Document extract
While Business Intelligence (BI) has delivered powerful results for many companies over the past decade, the majority of applications focused on marketing, sales, and customer and financial analysis rather than operations and supply chain activities.
However, the tide is turning and there is a growing trend to leverage business intelligence for supply chain management.
Supply chain managers are now utilising BI capabilities such as analytics, reporting and dashboards to monitor supply chain performance, as well as to gain new insights into all aspects of their businesses.
BI is allowing them to drive performance improvement in individual functions, in business processes that span multiple functions, and in the “extended supply chain” through collaboration with customers, vendors and other trading partners.
And these BI tools are delivering significant benefits in terms of cost reduction, customer service improvements and lower inventory levels.
Moving from Transaction Efficiency to Insight Over the past two decades, many companies have invested significant dollars to enhance their information systems.
A centerpiece of this investment has been in Enterprise Resource Planning capabilities, or ERP systems, to manage their customer orders, billing, accounting & financials, inventory, procurement and human resource management transactions.

Problem description
Answer these questions from the text on business intelligence in supply chains:
(a) Which areas did most BI applications focus on instead of operations and supply chain activities?
(b) Which BI capabilities are supply chain managers now using?
(c) What benefits do these BI tools deliver?

Recorded information
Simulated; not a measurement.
{"property": "core-level binding energies and their shifts (XPS)", "surface": "hydroxylated α-Al₂O₃(0001), with 15.3 bridging OH per nm²", "species": "What this step leaves on the surface.", "step": "Neutral ligand's displacement, on hydroxylated α-Al₂O₃(0001), with 15.3 bridging OH per nm²: a surface O displaces CO from Ru(dmbd)(CO)₃", "equation": "Ru(dmbd)(CO)₃ → Ru(dmbd)(CO)₂* + CO", "notation": "A star marks what is bound to the surface. dmbd is 2,3-dimethylbutadiene and CO is carbonyl.", "molecules": ["Ru(dmbd)(CO)₃, tricarbonyl(2,3-dimethylbutadiene)ruthenium", "CO, carbon monoxide"], "structure_from": "r²SCAN+rVV10 in our DFT code relaxed it, after a search with a learned potential. In that functional the step's energy is +0.49 eV, where a negative one is downhill. That doesn't show that the step occurs, and the product may have lower forms.", "series": ["Core levels after a step on several surfaces: a surface X displaces CO from Ru(dmbd)(CO)₃, changing the surface", "Core levels after a step on hydroxylated α-Al₂O₃(0001), with 15.3 bridging OH per nm²: a surface O displaces CO from a precursor of Ru, changing the rest of the precursor"], "slab": "The slab was cut from the bulk crystal, with 4 Al–O₃–Al layers, of which the lowest is held. Each outer Al was replaced by three H. Its back is bare and relaxed. Here its cell has 49 Al, 86 O, 31 H, Ru and 8 C in all, on 1.37 nm², which makes 0.73 of the added species per nm².", "definition": "A binding energy is the energy that takes one electron out of that atom's core shell, with the other electrons relaxed and the nuclei held, as in the main line of an X-ray photoelectron spectrum (XPS). It counts from the clean face's vacuum level, with the substrate's own lines held where they are on the clean face, as spectra are aligned in practice. A measured spectrum counts from the sample's Fermi level, and so lies several eV lower, so it's the distances between the lines here, the substrate's included, that compare with one. A shift is this line less the other, so that a positive one is a higher binding energy. Its initial-state part is the change in the depth of the shell's Kohn–Sham level without a hole, and its final-state part is the rest, which is negative where the hole is better screened. Satellites, multiplets and vibrations are left out.", "method": "Plane-wave PAW DFT in VASP 6.6.1, in r²SCAN, HSE06 and PBEsol, all on that one structure, with a cutoff of 450 eV, real-space projectors, Gaussian smearing of 0.05 eV, the Γ point, and the Coulomb kernel cut off across the vacuum. The PAW files are Al_GW, O, H, Ru and C. Each energy is the difference of two self-consistent total energies, with and without the hole (ΔSCF). The hole is spherical and has no spin, and the rest of the core is frozen. The runs have no spin. The electron leaves the slab. Our own classical correction turns the thin slab, with a hole in every cell, into a thick solid with one hole. It treats the hole as a charge in a layered dielectric (after Komsa and Pasquarello, Phys. Rev. Lett. 110, 095505, 2013), whose permittivity is the slab's own answer to a field in r²SCAN. With a hole the bands' fillings are held, with few or no empty bands, so VASP's warnings of too few bands and of their order are expected. The energy is minimised until a step gains under 3 meV, or for at most 16 steps (twice, if those still gain over 30), in PBEsol from the ground state's orbitals, and then in each other functional from the last one's. That aims at the state which grows out of the ground state, though where the hole pulls an empty level down, electrons can drift into it. Charges are Bader's, from critic2, and count the hole's own. They're only a rough guide to a shift, since a hole makes its atom's basin swell, and the border between two atoms of one element moves easily. So a species' gain of Bader electrons overstates what the hole draws from the slab, most of all where its atom is bonded to the surface. A bond here is a distance within about 0.4 Å of the sum of two covalent radii.", "scale": "The calculation gives only differences, so each functional is made to match one measured line of each element, which no shift depends on: Ru 3d5/2 at 280 eV from the Fermi level in ruthenium (as given by the X-Ray Data Booklet), with HSE06 made to match r²SCAN on RuCp2 gas instead; O 1s at 539.9 eV in H2O gas (as given by Ozaki et al., 2016); C 1s at 290.84 eV in CH4 gas (as given by Wang and Chong, 2025); Al 2p3/2 at 72.7 eV from the Fermi level in aluminium (as given by Preobrajenski et al., 2021), with HSE06 made to match r²SCAN on AlCl3 gas instead.", "known_errors": "Our lab check was on OH, water and small molecules on oxides, half of them on TiO₂, and OH on GaN. r²SCAN missed 14 measured shifts between two lines of one element in one sample by 0.30 eV on average, or 11% of their mean size (HSE06 by 0.31 eV and PBEsol by 0.29 eV), and by 1.1 at most, and had the right sign in 14 of the 14 of 0.2 eV or more. It missed 5 distances between lines of unlike elements by 0.28 eV on average, or 0.14% (HSE06 by 0.23 eV and PBEsol by 0.45 eV), and by 0.5 at most. That met our own marks. It had no case like this one, with such a species on this sort of substrate, so these values' errors may be larger. A transition metal's own line in a compound is less sure: r²SCAN missed 6 measured shifts of Ti, Cr, Fe and Co between gases by 0.45 eV on average, or 18% (HSE06 by 0.30 eV). The scale of Ru and Al is set in a metallic crystal, and carries over to other materials less well. On such scales r²SCAN's binding energies of gases were off from measurements by -0.1 to +0.1 eV for Sn, -1.2 to -0.3 eV for Ti, -1.1 to -0.3 eV for Cr, +0.3 to +0.4 eV for Fe and +0.2 to +0.9 eV for Co (at most 0.3%), and no other element was tested. A distance between such a line and another element's has that error too, and shifts between like compounds should be surer. In the tests by which we chose the PAW files, r²SCAN's shifts between molecules differed on average from those of all-electron PySCF, whose whole core relaxes, by 0.32 eV for Ru (5%; 3 molecules; 0.07 eV in the final-state part alone), 0.09 eV for O (6%; 8 molecules; 0.04 eV in the final-state part alone), 0.06 eV for C (1%; 10 molecules; 0.03 eV in the final-state part alone) and 0.11 eV for Al (5%; 6 molecules; 0.07 eV in the final-state part alone). In tests on a few insulators and semiconductors, a line moved by 0.03 eV on average and 0.16 at most with the holes twice as far apart, at the same coverage (21 holes, in PBEsol); by 0.03 eV on average and 0.10 at most with a thicker slab (9 holes, in PBEsol); by 0.01 eV on average and 0.08 at most with a finer k-mesh (15 holes, in PBEsol); by 0.03 eV on average and 0.13 at most with a cutoff of 600 eV and exact projectors (9 holes, in r²SCAN). Between our thin slabs of one compound, the distance of the substrate's own lines from each other varies by up to about 0.4 eV (0.7 in SrTiO₃). No shift of a surface species from a free molecule was checked against measurements, and such a one also has the error of the face's vacuum level. The lines are for this coverage, and include the field of the species in the other cells. In three PBEsol tests outside metals, a quarter of the coverage moved a line by 0.14 to 0.37 eV, or 14 to 27% of the species' change to the vacuum level. A line also depends on its structure: bonds 0.02 Å shorter moved one molecule's Hf 4f by 0.22 eV.", "substrate": {"about": "Its own lines are of a hole on one atom near the clean slab's middle, which is only 4 Å under its outermost atoms, moved by their initial-state shifts to the mean of that element's atoms there.", "binding_energy_eV": {"Al 2p3/2": {"r²SCAN": 77.52, "HSE06": 77.42, "PBEsol": 77.28}, "O 1s": {"r²SCAN": 534.24, "HSE06": 534.16, "PBEsol": 534.34}}, "standard_deviation_of_those_atoms'_levels_in_r²SCAN_eV": {"Al": 0.13, "O": 0.04}, "electronic_permittivity_in_the_slab's_middle_in_r²SCAN": 3.1, "change_of_the_vacuum_level_from_the_clean_face's_in_r²SCAN_eV": 0.08}, "lines": [{"line": "Ru 3d5/2", "atom": "Ru1", "which_is": "Ru in C8H10O2Ru, bonded to 6 C, and to O of the surface", "atoms_like_it_with_itself": 1, "bond_lengths_ang": {"C": [1.88, 1.88, 2.16, 2.16, 2.23, 2.24], "surface O": [2.33]}, "height_over_the_clean_face's_outermost_heavy_atom_ang": 2.4, "binding_energy_eV": {"r²SCAN": 285.82, "HSE06": 285.72, "PBEsol": 285.63}, "shifts": [{"from": "free Ru(dmbd)(CO)3's Ru bonded to 7 C", "eV": {"r²SCAN": -1.58, "HSE06": -1.54, "PBEsol": -1.59}, "initial-state_part_in_r²SCAN_eV": -0.87, "final-state_part_in_r²SCAN_eV": -0.71}], "in_r²SCAN": {"bader_charge_without_and_with_the_hole_e": [0.79, 0.46], "species'_gain_of_bader_electrons_with_the_hole": 0.14, "correction_for_the_hole's_images_already_included_eV": 2.64}}, {"line": "O 1s", "atom": "O2", "which_is": "O in C8H10O2Ru, bonded to C", "atoms_like_it_with_itself": 2, "bond_lengths_ang": {"C": [1.16]}, "height_over_the_clean_face's_outermost_heavy_atom_ang": 3.1, "binding_energy_eV": {"r²SCAN": 537.7, "HSE06": 537.79, "PBEsol": 537.68}, "shifts": [{"from": "the substrate's own line", "eV": {"r²SCAN": 3.46, "HSE06": 3.63, "PBEsol": 3.34}, "initial-state_part_in_r²SCAN_eV": 3.51, "final-state_part_in_r²SCAN_eV": -0.05}, {"from": "free Ru(dmbd)(CO)3's O bonded to C", "eV": {"r²SCAN": -1.47, "HSE06": -1.45, "PBEsol": -1.51}, "initial-state_part_in_r²SCAN_eV": -0.67, "final-state_part_in_r²SCAN_eV": -0.8}], "in_r²SCAN": {"bader_charge_without_and_with_the_hole_e": [-1.18, -0.7], "species'_gain_of_bader_electrons_with_the_hole": 0.12, "range_of_the_like_atoms'_initial-state_shifts_from_this_one_eV": [0.0, 0.07], "correction_for_the_hole's_images_already_included_eV": 2.63}}, {"line": "C 1s", "atom": "C3", "which_is": "C in C8H10O2Ru, bonded to O and Ru", "atoms_like_it_with_itself": 2, "bond_lengths_ang": {"O": [1.16], "Ru": [1.88]}, "height_over_the_clean_face's_outermost_heavy_atom_ang": 2.7, "binding_energy_eV": {"r²SCAN": 291.46, "HSE06": 291.93, "PBEsol": 291.43}, "shifts": [{"from": "free Ru(dmbd)(CO)3's C bonded to O and Ru", "eV": {"r²SCAN": -1.54, "HSE06": -1.51, "PBEsol": -1.56}, "initial-state_part_in_r²SCAN_eV": -0.71, "final-state_part_in_r²SCAN_eV": -0.83}], "in_r²SCAN": {"bader_charge_without_and_with_the_hole_e": [0.94, 0.37], "species'_gain_of_bader_electrons_with_the_hole": 0.14, "correction_for_the_hole's_images_already_included_eV": 2.62}}, {"line": "C 1s", "atom": "C4", "which_is": "C in C8H10O2Ru, bonded to 2 H, C and Ru", "atoms_like_it_with_itself": 2, "bond_lengths_ang": {"H": [1.09, 1.09], "C": [1.44], "Ru": [2.24]}, "height_over_the_clean_face's_outermost_heavy_atom_ang": 2.8, "binding_energy_eV": {"r²SCAN": 288.41, "HSE06": 288.42, "PBEsol": 288.54}, "shifts": [{"from": "free Ru(dmbd)(CO)3's C bonded to 2 H, C and Ru", "eV": {"r²SCAN": -1.41, "HSE06": -1.4, "PBEsol": -1.42}, "initial-state_part_in_r²SCAN_eV": -0.62, "final-state_part_in_r²SCAN_eV": -0.79}], "in_r²SCAN": {"bader_charge_without_and_with_the_hole_e": [-0.17, -1.2], "species'_gain_of_bader_electrons_with_the_hole": 0.12, "correction_for_the_hole's_images_already_included_eV": 2.62}}, {"line": "C 1s", "atom": "C5", "which_is": "C in C8H10O2Ru, bonded to 3 C and Ru", "atoms_like_it_with_itself": 2, "bond_lengths_ang": {"C": [1.43, 1.44, 1.5], "Ru": [2.16]}, "height_over_the_clean_face's_outermost_heavy_atom_ang": 4.0, "binding_energy_eV": {"r²SCAN": 289.83, "HSE06": 289.92, "PBEsol": 289.93}, "shifts": [{"from": "free Ru(dmbd)(CO)3's C bonded to 3 C and Ru", "eV": {"r²SCAN": -1.18, "HSE06": -1.15, "PBEsol": -1.21}, "initial-state_part_in_r²SCAN_eV": -0.46, "final-state_part_in_r²SCAN_eV": -0.72}], "in_r²SCAN": {"bader_charge_without_and_with_the_hole_e": [-0.1, -1.18], "species'_gain_of_bader_electrons_with_the_hole": 0.15, "correction_for_the_hole's_images_already_included_eV": 2.69}}, {"line": "C 1s", "atom": "C6", "which_is": "C in C8H10O2Ru, bonded to 3 H and C", "atoms_like_it_with_itself": 2, "bond_lengths_ang": {"H": [1.09, 1.09, 1.09], "C": [1.5]}, "height_over_the_clean_face's_outermost_heavy_atom_ang": 5.2, "binding_energy_eV": {"r²SCAN": 289.84, "HSE06": 289.85, "PBEsol": 289.81}, "shifts": [{"from": "free Ru(dmbd)(CO)3's C bonded to 3 H and C", "eV": {"r²SCAN": -1.08, "HSE06": -1.05, "PBEsol": -1.1}, "initial-state_part_in_r²SCAN_eV": -0.45, "final-state_part_in_r²SCAN_eV": -0.63}], "in_r²SCAN": {"bader_charge_without_and_with_the_hole_e": [-0.01, -1.09], "species'_gain_of_bader_electrons_with_the_hole": 0.11, "correction_for_the_hole's_images_already_included_eV": 2.84}}, {"line": "O 1s", "atom": "O7", "which_is": "surface O bonded to H and 2 Al, and to Ru of the species", "atoms_like_it_with_itself": 1, "bond_lengths_ang": {"H": [0.98], "Al": [1.88, 2.05], "species Ru": [2.33]}, "hydrogen_bonds": ["donated to O, 2.09 Å from the H", "donated to O, 2.04 Å from the H"], "height_over_the_clean_face's_outermost_heavy_atom_ang": 0.1, "binding_energy_eV": {"r²SCAN": 535.7, "HSE06": 535.63, "PBEsol": 535.74}, "shifts": [{"from": "the substrate's own line", "eV": {"r²SCAN": 1.46, "HSE06": 1.47, "PBEsol": 1.4}, "initial-state_part_in_r²SCAN_eV": 1.4, "final-state_part_in_r²SCAN_eV": 0.06}], "in_r²SCAN": {"bader_charge_without_and_with_the_hole_e": [-1.44, -0.92], "correction_for_the_hole's_images_already_included_eV": 2.37}}], "agreement_of_the_functionals": {"shifts_whose_sign_they_agree_on": 8, "shifts_whose_sign_they_disagree_on": 0, "their_mean_span": "0.08 eV, or 5% of the shifts' mean size"}, "clean_face's_top_atoms'_binding_energies_in_r²SCAN_eV": ["O bonded to H and 2 Al, 0.0 Å deep: 535.89", "O bonded to 4 Al, 2.2 Å deep: 534.48"], "structure": {"about": "In Å, with z along the outward normal. The atoms with lines are numbered, and the rest of the species and the slab's nearest atoms follow.", "cell_ang": [[12.576, 0.0, 0.0], [-6.288, 10.891, 0.0], [0.0, 0.0, 23.0]], "atoms": ["Ru1 0.00 0.00 0.00", "O2 -0.65 -2.89 0.63", "C3 -0.39 -1.81 0.29", "C4 -2.11 0.63 0.41", "C5 -1.31 0.60 1.61", "C6 -1.70 -0.27 2.77", "O7 0.21 -0.08 -2.32", "C -0.14 1.42 1.62", "C 0.79 1.47 2.80", "C 0.13 2.18 0.44", "H -2.94 -0.07 0.39", "H -2.35 1.58 -0.04", "H -2.33 -1.09 2.44", "H -0.84 -0.68 3.30", "H -2.27 0.33 3.49", "H 0.89 0.51 3.30", "H 0.42 2.20 3.53", "H 1.78 1.80 2.49", "H 1.08 2.71 0.44", "H -0.67 2.75 -0.04", "C 1.83 -0.26 0.30", "O 2.94 -0.38 0.61", "H 0.96 0.54 -2.42", "Al 0.58 -1.62 -3.32", "H -1.15 1.66 -1.62", "Al -1.23 0.45 -3.69", "H 1.39 2.67 -1.59", "H -2.20 -0.28 -1.58", "H -0.17 -3.09 -1.65", "H 3.43 0.09 -1.61", "H 2.32 -1.91 -1.57", "O -1.46 1.92 -2.49", "O -2.37 -0.52 -2.50", "O -0.79 -1.14 -4.56", "H -3.57 2.08 -2.42", "O 1.70 -0.66 -4.56", "O -0.55 -2.75 -2.46", "O 2.12 -2.09 -2.49", "O -0.03 1.58 -4.59", "O 1.22 2.56 -2.52", "O 3.05 0.37 -2.45", "H -4.64 -1.48 -1.62", "O -0.73 4.57 -2.43", "H -1.31 -4.94 -1.58", "O -4.32 1.47 -2.43", "H 2.50 4.74 -1.61"]}, "run_times": ["the ground state of a slab in VASP, in PBEsol and then r²SCAN and then HSE06, with its answer to a field (175 atoms): 2,455 s on 16 vCPUs (AMD EPYC).", "a core hole of a slab in VASP, in PBEsol and then r²SCAN and then HSE06, 7 runs (175 atoms): 722 to 1,548 s each on 16 vCPUs (AMD EPYC, Intel Xeon)."]}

Output below
(a) Marketing, sales, and customer and financial analysis.
(b) Analytics, reporting and dashboards.
(c) Cost reduction, customer service improvements and lower inventory levels.